There is nothing in the Bush Energy Plan legislation to restrict oil imports from the Middle East. Any Arctic Refuge oil leases will simply be added to the oil company portfolios, to be drilled when the price is right.

Oily money
It is likely that George W. Bush and his allies have received more campaign contributions from oil companies than any other administration in history. All told, data compiled by the nonprofit Center for Responsive Politics show that oil and gas firms donated $1,889,206 to Bush’s presidential campaign, making the industry among the top ten special interest contributors to Bush in Election 2000. Individuals connected with the oil industry contributed at least an additional $85,500 to the Bush campaign. The Bush Presidential Inaugural Committee received yet another $1 million in contributions from oil and gas firms. The oil and gas industry contributed at least $556,700 to Bush’s 1994 and 1998 campaigns for Governor of Texas. Individuals connected with the industry contributed an additional $944,733.

Of course, George W. Bush’s was not the only set of campaigns that benefited from the largess of the oil companies. Exxon/Mobil Corp. spent $3,280,216 to influence Congressional and Presidential campaigns from 1995 to 2000. BP/Amoco Corp. spent $2,989,073 during the same period. Occidental Petroleum spent $1,544,774; Texaco Inc. spent $1,272,585.

Senator Murkowski received $146,779 from oil and gas companies and associated individuals for his re-election campaign during the 1998 election cycle. His colleague in the House, Don Young (R-AK), also an Arctic Refuge drilling advocate, received $119,708 for his 1998 election, $133,850 for 2000, and so far $27,750 for his upcoming race in 2002. It was Young, incidentally, who suggested that environmentalists may have been responsible for the airplane crashes into New York’s World Trade Center and the Pentagon on September 11. Attorney General John Ashcroft received $151,149 from the oil and gas industry for his failed Senate race in 2000.

There are many additional ties between the oil industry and the Bush administration - indeed, both President Bush and Vice President Cheney are former heads of oil companies in Texas.

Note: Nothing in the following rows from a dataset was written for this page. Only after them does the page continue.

# Values estimated by a neural network (not first-principles results)

ML-r2SCAN+rVV10 run on Cd(0001)/Ni₂B(101) stack (remark: this method failed a lab check) finished: W_sep = 2.5 J m-2
ML-r2SCAN+rVV10 run on CoAl(110)/NaCl(110) stack (remark: this method failed a lab check) finished: W_sep = 0.5 J m-2
ML-r2SCAN+rVV10 run on Be(0001)/Ti-ended Ti₃SiC₂(0001) stack (remark: this method failed a lab check) finished: W_sep = 4.4 J m-2
ML-r2SCAN+rVV10 run on Cr(110)/Pb-ended PbTiO₃(100) stack (remark: this method failed a lab check) finished: W_sep = 1.3 J m-2
ML-r2SCAN+rVV10 run on In(101)/Al-ended V₂AlC(0001) stack (remark: this method failed a lab check) finished: W_sep = 1.6 J m-2
ML-r2SCAN+rVV10 run on Ag(001)/TaB(101) stack (remark: this method failed a lab check) finished: W_sep = 2.5 J m-2
ML-r2SCAN+rVV10 run on Li(110)/Ti-ended CaTiO₃(010) stack (remark: this method failed a lab check) finished: W_sep = 1.8 J m-2
ML-r2SCAN+rVV10 run on Pt(001) on LaAlO3(10−14) (rhombohedral perovskite structure) (remark: this method failed a lab check) finished: W_sep = 1.5 J m-2
ML-r2SCAN+rVV10 run on Tl(0001) on HfSi(210) (FeB structure) (remark: this method failed a lab check) finished: W_sep = 1.3 J m-2
ML-r2SCAN+rVV10 run on TiAl(101)/corundum-structured In₂O₃(11−20) stack (remark: this method failed a lab check) finished: W_sep = 3.4 J m-2
ML-r2SCAN+rVV10 run on AgMg(110)/Ta₂Si(101) stack (remark: this method failed a lab check) finished: W_sep = 2.6 J m-2
ML-r2SCAN+rVV10 run on Bi(0001)/Pt₂Si(112) stack (remark: this method failed a lab check) finished: W_sep = 1.2 J m-2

The notion that the US can quench its enormous energy needs with oil from our public lands has for too long ruled what passes for US energy policy. If there are dangers in our dependency on foreign countries for oil resources, then shouldn’t we reduce our oil use?

The costs of continued use of oil should be painfully obvious every time we inhale dirty air or hear of another deadly oil spill. Scientists warn us of the dangers of global warming, caused in no small part by combustion of oil, but the Bush Administration gainsays that threat, flouting international efforts to reduce greenhouse gases.

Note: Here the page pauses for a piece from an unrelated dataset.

Machine-learning estimates (not calculations).

According to ML-r2SCAN+U, CaFeScO4 (space group Pmc21) has a predicted band gap of 2.5 eV.
According to ML-r2SCAN meta-GGA, Nb2MoOs (space group F-43m) has a predicted band gap of 0.0 eV.
At the ML-r2SCAN meta-GGA level, Ru$_5$NiPt$_4$ (space group Pmmm) shows a predicted band gap of 0.0 eV.
At the ML-r2SCAN meta-GGA level, Hf$_4$Co$_2$Bi$_3$SbIr$_2$ (space group Pm) shows a predicted band gap of 0.3 eV.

The oil companies themselves are behind the ideology of oil addiction practiced by the Bush Administration and too many members of Congress. Flush with campaign contributions, they wish to scare us into doing what’s best for big oil, not what’s best for America.

Mark J. Palmer is Director of Wildlife Alive, a subproject of the International Marine Mammal Project. He formerly served as Chairman of the Sierra Club’s Arctic Campaign Steering Committee, helping thwart attempts by then-President George Bush Senior to open the Arctic National Wildlife Refuge to oil drilling. Much of the information contained in this article was compiled by member groups of the Alaska Coalition, to which the author expresses his grateful thanks.